■ WHAT YOU SHOULD DO: Set down again exactly the lines of the listing below that fall between the line holding "Within r2SCAN, AlCoDy3S7" and the line holding "tetragonal Ir4MgLa2Ge3 in", inclusive.

■ AVAILABLE DATA:
━━━━━━━━━━

First-principles data

Within r2SCAN, AsC2GeV4 (P-6m2) is found to have a minimum V–C interatomic distance of 2.04 Å, a minimum V–As interatomic distance of 2.52 Å and a minimum V–Ge interatomic distance of 2.61 Å.

AuK4P2Rb (P63/mmc) was studied in r2SCAN+rVV10 shifted to the HSE06 gap, where its calculated offset of the absorption onset above the band gap equals 0.50 eV, its energy at which direct absorption first reaches 10 per micrometre equals 2.28 eV, its coefficient of direct absorption for 589 nm light equals 3.8 per μm and its ideal PCE at 0.5 μm absorber thickness (direct transitions only) equals 20.9 %.

Within r2SCAN, Sr2HfRuO6 (Fm-3m) is found to have a mean local plus induced spin moment per Ru atom of 1.99 Bohr magnetons.

Within r2SCAN+U, CuNp3O12Tl2 (P-1) is found to have a m(Cu) of 0.69 Bohr magnetons.

InP2RbSe6 (P-1) was studied in r2SCAN+rVV10, where its Bader volume averaged over Rb sites equals 28.9 Å³, its Bader volume averaged over In sites equals 17.2 Å³, its Bader volume averaged over P sites equals 15.0 Å³ and its Bader volume averaged over Se sites equals 33.2 Å³.

Within r2SCAN+rVV10, C15H17N3O4 (P-1) is found to have an energy above the convex hull of 193 meV/atom, a cohesion energy of 4.90 eV per atom and a crystallographic density D_x of 1.43 g/cm3.

MgRuSi (Pnma) was studied in HSE06, where its calculated band-gap energy equals 0.00 eV.

Within r2SCAN+rVV10, As4Ba2SnZn2 (C2/m) is found to have a ρλ along the worst axis of 901 ×10⁻¹⁶ Ω m².

Ag2SSe2Te (Cmc21) was studied in r2SCAN+rVV10, where its per-atom electron population of the occupied Ag(4d) states equals 9.8, its silver 4d band centre (filled states only, valence band top at zero) equals -3.36 eV, its per-atom electron population of the occupied Te(5s) states equals 1.8, its tellurium 5s band centre (filled states only, valence band top at zero) equals -12.10 eV, its per-atom electron population of the occupied Te(5p) states equals 3.3 and its per-atom electron population of the occupied Se(4p) states equals 4.6.

Within r2SCAN, Ca3Cu4Zn2 (C2/m) is found to have an atomic volume of 19.6 Å^3/atom.

Within r2SCAN, BaRhGa6 (P4/mmm) is found to have a bandwidth of hyperbolic dispersion of 0.00 eV and a mean ε2 over 800–2500 nm (interband only, no Drude term) of 43.

O14P4Sn3 (P-1) was studied in r2SCAN + SOC, where its valence-band spin splitting equals 0.00 meV, its valence-band linear Rashba/Dresselhaus spin-splitting coefficient equals 0.00 eV Å, its spin-orbit-induced spin splitting in the conduction band equals 0.00 meV and its k-linear conduction-band spin-splitting coefficient equals 0.00 eV Å.

Mg3Rh4Si (I4/mmm) was studied in r2SCAN, where its ρλ along the worst axis equals 14.2 ×10⁻¹⁶ Ω m².

FeHfIrTi (F-43m) was studied in r2SCAN, where its ΔE_f equals -0.63 eV per atom.

Within r2SCAN, AlCoDy3S7 (P63) is found to have a Bader volume averaged over Dy sites of 15.6 Å³, a Bader volume averaged over Co sites of 10.5 Å³, a Bader volume averaged over Al sites of 4.9 Å³ and a Bader volume averaged over S sites of 25.9 Å³.

C3Nb2P3Ti4 (C2/c) was studied in r2SCAN, where its occupied P 3p band center relative to the Fermi level equals -3.49 eV.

Calculated properties

DFT (PBEsol) run on SrRuSn3 (I4mm) finished: density of states N(E) averaged over approximately EF ± 0.2 eV = 0.708 states/eV per atom
HSE06 hybrid DFT run on MgHfPt2Bi2 (I-42d), (110) surface, 6.8 Å film finished: density of states N(E) averaged over approximately EF ± 0.2 eV = 0.188 states/eV per atom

DFT results

tetragonal Ir4MgLa2Ge3 in P-4m2 by DFT-r2SCAN => mean La Bader volume 20.4 Å^3, mean Mg Bader volume 5.6 Å^3, mean Ir Bader volume 24.0 Å^3, mean Ge Bader volume 15.6 Å^3
monoclinic IrSnGaS2 in Cm by DFT-r2SCAN => mean Ga Bader volume 14.4 Å^3, mean Sn Bader volume 19.2 Å^3, mean Ir Bader volume 21.1 Å^3, mean S Bader volume 22.5 Å^3
orthorhombic Zn2CuSc3 in Cmmm by DFT-r2SCAN => mean Sc Bader volume 12.0 Å^3, mean Cu Bader volume 23.8 Å^3, mean Zn Bader volume 23.9 Å^3
CdBr2·2H2O in C2/m by r²SCAN+rVV10 => mean Cd Bader volume 15.8 Å^3, mean O Bader volume 19.5 Å^3, mean H Bader volume 2.4 Å^3, mean Br Bader volume 36.7 Å^3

When the (110) surface of GeSiO4 (space group I41md) (6.5 Å film) is calculated with rigid-ion Morse (force field), the surface energy γ is 1.87 J/m2.
When the ZrTiN2O(010) surface (space group Cc, no. 9) (10.8 Å film) is calculated with MACE-MPA-0 (machine-learned potential), the surface energy γ is 1.27 J/m2.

Computed values

α-cristobalite SiO2(101) with 4.9 single silanols per nm², gain peak (mostly the C-H stretch of CH bonded to two C and Ru) in the infrared difference spectrum (after less before, reacting groups only, field normal to the surface, 20 cm-1 line width) of the step O-H* + RuCp2 → O-Ru(C5H5)* + CpH, 1.6 nm² cell | r²SCAN+rVV10 (remark: such values missed their lab check in r2SCAN+rVV10; the product may have lower forms) | harmonic wavenumber 3216 cm-1
β-Si3N4(0001) with surface densities of 6.0 nm⁻² for NH2 and 6.0 nm⁻² for NH, band of the symmetric C-H stretch of CH3 bonded to N (mixed with the C-H stretch of CH3 bonded to N; 2 modes per cell) at the reacting site after the step N-H* + HfCp(NMe2)3 → N-Hf(C5H5)(NMe2)2* + HNMe2, 1.5 nm² supercell | rev-vdW-DF2 (remark: such values missed their lab check in r2SCAN+rVV10; the product may have lower forms) | harmonic wavenumber (intensity-weighted mean) 2838 cm-1
H:Si(001)-2×1, gain peak (mostly the Ge-H stretch of GeH bonded to three Si) in the infrared difference spectrum (after less before, reacting groups only, field normal to the surface, 20 cm-1 line width) of the step H* + H* → H2(g) (with one atom from each of two neighbouring top atoms that aren't dimerised (SiH-H and GeH-H); each site atom also has an outer H), 2.4 nm² supercell | r²SCAN+rVV10 (remark: the product may have lower forms) | harmonic wavenumber 2069 cm-1
monoclinic HfO2 (P2_1/c), substitutional carbon on the oxygen site paired with interstitial hydrogen (C_O–H_i), charge +3, at a 3-fold site of O, C1 symmetry, local vibrational mode: the 2nd highest of 5, a bend or wag of H across its bond to C | PBEsol at r²SCAN's lattice | harmonic wavenumber 1229 cm-1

Zn$_3$Mo$_2$O$_9$ (space group P2$_1$/m, no. 11), vanadium-for-Mo substitution (site 1 of 2), 1 of 4 replaced by SCAN0 (remark: doubtful: a label or description may not fit the structure that was computed) => calculated largest E$_g$ near the Fermi energy 4.031 eV
MgCdSSe (space group P3m1, no. 156), Ag-for-Mg substitution (Ag$_\text{Mg}$) (next to 4 Se), 1 of 8 replaced by DFT (r2SCAN) (remark: doubtful: the moment doesn't fit the electron count, so bands are partly filled on this k-mesh) => calculated largest E$_g$ near the Fermi energy 1.688 eV, calculated energy separation between the highest filled and lowest empty states 0.000 eV
GaAl$_5$As$_5$Sb (space group P3m1, no. 156), Se-for-Sb substitution (Se$_\text{Sb}$), 1 of 4 replaced by DFT (r2SCAN) => calculated largest E$_g$ near the Fermi energy 1.025 eV, calculated energy separation between the highest filled and lowest empty states 0.000 eV
barium triselenide (space group Pc, no. 7), neutral Se vacancy (V$_\text{Se}$) (site 1 of 3), 32-atom supercell by PBE0 => calculated largest E$_g$ near the Fermi energy 2.228 eV, calculated energy separation between the highest filled and lowest empty states 2.228 eV; vs lab value: undoped BaSe3 (P-421m): band gap = 1.6 eV (powder, optical absorption edge)
Cd$_5$ZnSe$_3$Te$_3$ (space group P3m1, no. 156), neutral antisite Se on the Te sublattice (Se$_\text{Te}$) (site 1 of 3), 36-atom supercell by r²SCAN+D3(BJ) => calculated largest E$_g$ near the Fermi energy 0.723 eV, calculated energy separation between the highest filled and lowest empty states 0.723 eV
InGa$_7$P$_8$ (space group R3m, no. 160), Te-for-P substitution (Te$_\text{P}$) (site 3 of 8), 1 of 24 replaced by DFT (PBEsol) => calculated largest E$_g$ near the Fermi energy 1.156 eV, calculated energy separation between the highest filled and lowest empty states 0.000 eV
K$_5$PdO$_2$I (space group P4/mmm, no. 123) by MS1 => calculated largest E$_g$ near the Fermi energy 0.873 eV, calculated energy separation between the highest filled and lowest empty states 0.873 eV
MgZn$_5$S$_4$Se$_2$ (space group Cm, no. 8), In-for-Zn substitution (In$_\text{Zn}$) (site 4 of 5), 1 of 10 replaced by DFT (r2SCAN) => calculated largest E$_g$ near the Fermi energy 1.813 eV, calculated energy separation between the highest filled and lowest empty states 0.000 eV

1. monoclinic GaLuO3(001) [C2/m, monoclinic], film 6.0 angstroms in thickness: PBE+D3(BJ) IP 6.42 eV
2. trigonal In2SeS [P-3m1, trigonal], nanosheet, 1-layer: GGA-PBE (remark: doubtful) IP 6.42 eV
3. TiO2-II(010) [Pbcn, orthorhombic], film 8.2 angstroms in thickness: GGA-PBE IP 7.11 eV [measured: TiO2 (phase not stated): ionisation energy = 7.3 eV]
4. O'3-NiNaO2(100), film 10.1 angstroms in thickness: optB88-vdW IP 5.41 eV
5. tetragonal GeSe2(110) [I-42d, tetragonal], film 12.8 angstroms in thickness: GGA-PBE IP 6.12 eV
6. monoclinic VTaO5(010) [P21/m, monoclinic], film 7.4 angstroms in thickness: HSE IP 7.68 eV
7. YN, (001) film, about 12 Å thick, with Lu for the outermost Y: GGA-PBE IP 3.57 eV
8. trigonal Si2GeSn(11-20) [P3m1, trigonal], H-passivated thin film, t = 6.2 Å: PW91 IP 5.09 eV
9. LaAuO2 [R-3m], (11-20) surface, 7.8 Å film: PBEsol+D3 IP 4.01 eV
10. tetragonal AlGa2P2Sb(100) [I-4m2, tetragonal], film 8.1 angstroms in thickness: HSE06@PBE IP 5.10 eV
11. α-cristobalite GeO2 [P41212], (100) surface, 5.0 Å film: PBE0@PBE IP 10.19 eV
12. rhombohedral Ni2Y2SiTe(11-20) [R3m, rhombohedral], film 4.3 angstroms in thickness: GGA-PBE IP 2.47 eV
13. monoclinic AlSc2N3(001) [C2/m, monoclinic], film 17.7 angstroms in thickness: r²SCAN IP 3.66 eV
14. tetragonal GeSiO4(110) [I41md, tetragonal], film 6.5 angstroms in thickness: DFT-LDA IP 8.80 eV
15. tetragonal GaIn2P3(100) [I-4m2, tetragonal], film 6.1 angstroms in thickness: WC IP 5.05 eV
16. CaGa2P2 [P63/mmc], (11-20) surface, 7.7 Å film: GGA-PBE IP 3.67 eV
17. gamma-CuBr(110), film 4.0 angstroms in thickness: GGA-PBEsol IP 4.66 eV
18. rhombohedral GaP(0001) [R-3m, rhombohedral], film 6.3 angstroms in thickness: GGA-PBE IP 4.62 eV [measured: GaP (F-43m): ionisation energy = 6 eV (approximate)]
19. hexagonal Na3Cl2Br(11-20) [P-6m2, hexagonal], film 6.0 angstroms in thickness: HSE IP 7.09 eV
20. orthorhombic WTiO5(100) [Pmn21, orthorhombic], film 3.8 angstroms in thickness: DFT-LDA IP 7.12 eV
21. monoclinic SiO2(010) [Cc, monoclinic], film 8.8 angstroms in thickness: PBE0@PBE IP 8.36 eV [measured: SiO2 (amorphous): ionisation energy = 9.4 eV]
22. hexagonal-diamond Ge(10-10), H-passivated thin film, t = 3.5 Å: DFT-LDA IP 4.46 eV
23. trigonal MgGeN2(11-20) [P3m1, trigonal], film 8.0 angstroms in thickness: GGA-PBEsol IP 4.95 eV
24. ZnCdO2, (11-20) thin film, ~8 Å thick, indexed on the ordered crystal's axes, outermost Cd replaced by Sn: DFT-LDA IP 5.63 eV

gas-phase dissociative electron attachment e⁻ + nBuOH → CH3CH2CH2CHOH + H⁻, parent molecule: 1-butanol
functional: B2GP-PLYP-D3(BJ)//ωB97X-D3(BJ)
remark: not checked against measurements
0 K thermochemical threshold energy: 3.41 eV

polar dissociation of an isolated InH2(AsH3) molecule to InH2⁻ and AsH3⁺ by electron impact
functional: CCSD(T)//ωB97X-D3(BJ)
remark: not checked against measurements
0 K thermochemical threshold energy: 8.53 eV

silicon in Fd-3m, #227, 30° Shockley partial dislocation with an Ti interstitial, Burgers vector 1/6⟨112⟩, line along ⟨110⟩, glide plane (111), core structure: glide set, with its core atoms paired along the line, one defect per 15.4 Å of line / r²SCAN / distance from Ti to its nearest atom (in the bulk, charge +1): 2.47 Å / Löwdin charge of Ti (in the bulk, charge +1): 0.51 e / Hirshfeld moment of Ti (in the bulk, charge +1): 1.41 μB
SiC in P63mc, Ti on Si's site at the Si core of the basal 30° Shockley partial, 4H polytype, Burgers vector 1/3⟨1-100⟩, line along ⟨11-20⟩, glide plane (0001), core structure: glide set, with its core atoms paired along the line, one defect per 12.3 Å of line / r²SCAN / distance from Ti to its nearest atom (at the core, charge 0): 2.02 Å / Löwdin charge of Ti (at the core, charge 0): 1.20 e / distance of its best site from the core's centre (charge 0): 2.7 Å / excess Voronoi volume of its best site in the clean core (charge 0): 4.3 %
molybdenum in Im-3m, #229, Ti replacing Mo at a ⟨100⟩ dislocation of edge character, slip vector ⟨100⟩ on (011), line sense along ⟨011⟩, one defect per 8.9 Å of dislocation length / GGA-PBEsol / distance from Ti to its nearest atom (in the bulk): 2.72 Å / Löwdin charge of Ti (in the bulk): 0.28 e
ruthenium in P6_3/mmc, #194, Ti_Ru at an edge ⟨a⟩ dislocation with a prismatic glide plane, 1/3⟨11-20⟩(1-100) slip system, line direction ξ = [0001], 1 defect per 8.5 Å of line length / GGA-PBEsol / distance from Ti to its nearest atom (at the core): 2.62 Å / Löwdin charge of Ti (at the core): 0.41 e / distance of its best site from the core's centre: 1.6 Å / excess Voronoi volume of its best site in the clean core: 21.2 %
nickel in Fm-3m, #225, Ni-site Ti impurity at the edge dislocation (b = 1/2⟨110⟩), Burgers vector b = 1/2⟨110⟩, ξ = ⟨112⟩, glide on (111), linear defect density of 1 per 8.7 Å / RPBE / distance from Ti to its nearest atom (at the core): 2.45 Å / Löwdin charge of Ti (at the core): 0.18 e / Hirshfeld moment of Ti (at the core): 0.31 μB / distance of its best site from the core's centre: 2.9 Å / excess Voronoi volume of its best site in the clean core: 6.3 %
iridium in Fm-3m, #225, substitutional Ti on the Ir site at the 1/2⟨110⟩ 60° dislocation, Burgers vector b = 1/2⟨110⟩, ξ = ⟨110⟩, glide on (111), linear defect density of 1 per 8.1 Å / GGA-PBEsol / distance from Ti to its nearest atom (in the bulk): 2.67 Å / Löwdin charge of Ti (in the bulk): 0.27 e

Calculated properties

- Au₂PSe (R3̄m): GGA-PBEsol ΔE_f 0.08 eV atom⁻¹
- Ca₂HfZrSb₄ (P2/m): GGA-PBEsol ΔE_f -0.79 eV atom⁻¹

DFT results

Crystal	Symmetry	Method	Result
TlMoH2Br8	P-1	r²SCAN+U+rVV10	other spins edge below the valence band top 0.48 eV; other spins edge above the conduction band bottom 1.65 eV
RbAg(SO4)2	P-1	r2SCAN	mean Bader basin volume (Rb) 25.8 Å³; mean Bader basin volume (Ag) 17.2 Å³; mean Bader basin volume (S) 3.7 Å³; mean Bader basin volume (O) 15.9 Å³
First-principles data

amorphous SiO2 with 4.1 OH per nm², reaction [C4H9O3P]H* + HfCp2Me2 → [C4H9O3P]Hf(C5H5)2Me* + CH4 (HfCp2Me2 = bis(cyclopentadienyl)dimethylhafnium) at a full inhibitor layer of butylphosphonic acid (bound by BuPO3H2 + OH* → PC4H10O3* + H2O; 3.4 per nm²), less one molecule per cell,, 1.45 nm² cell, gas at 10 Pa by transition-state theory on optB88-vdW//r2SCAN+rVV10 (remark: not checked against measurements; one patch of a glass that a learned potential made; the slab has a lower form; with estimated vibrations) → Arrhenius activation energy of the reaction from the adsorbed state at 250 °C 0.60 eV, common logarithm of the forward reaction rate coefficient (per second, from the adsorbed state) at 250 °C 5.9, log10 of the reverse rate constant in s⁻¹ at 250 °C -16.5, E<sub>A</sub> (Arrhenius) for volatile product desorption at 250 °C 0.29 eV, common logarithm of k<sub>des</sub> in s⁻¹ for the volatile product at 250 °C 9.7, lg of the reactive collision probability at the surface at 250 °C -2.0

━━━━━━━━━━

■ RESULT OF THIS TASK:
Within r2SCAN, AlCoDy3S7 (P63) is found to have a Bader volume averaged over Dy sites of 15.6 Å³, a Bader volume averaged over Co sites of 10.5 Å³, a Bader volume averaged over Al sites of 4.9 Å³ and a Bader volume averaged over S sites of 25.9 Å³.

C3Nb2P3Ti4 (C2/c) was studied in r2SCAN, where its occupied P 3p band center relative to the Fermi level equals -3.49 eV.

Calculated properties

DFT (PBEsol) run on SrRuSn3 (I4mm) finished: density of states N(E) averaged over approximately EF ± 0.2 eV = 0.708 states/eV per atom
HSE06 hybrid DFT run on MgHfPt2Bi2 (I-42d), (110) surface, 6.8 Å film finished: density of states N(E) averaged over approximately EF ± 0.2 eV = 0.188 states/eV per atom

DFT results

tetragonal Ir4MgLa2Ge3 in P-4m2 by DFT-r2SCAN => mean La Bader volume 20.4 Å^3, mean Mg Bader volume 5.6 Å^3, mean Ir Bader volume 24.0 Å^3, mean Ge Bader volume 15.6 Å^3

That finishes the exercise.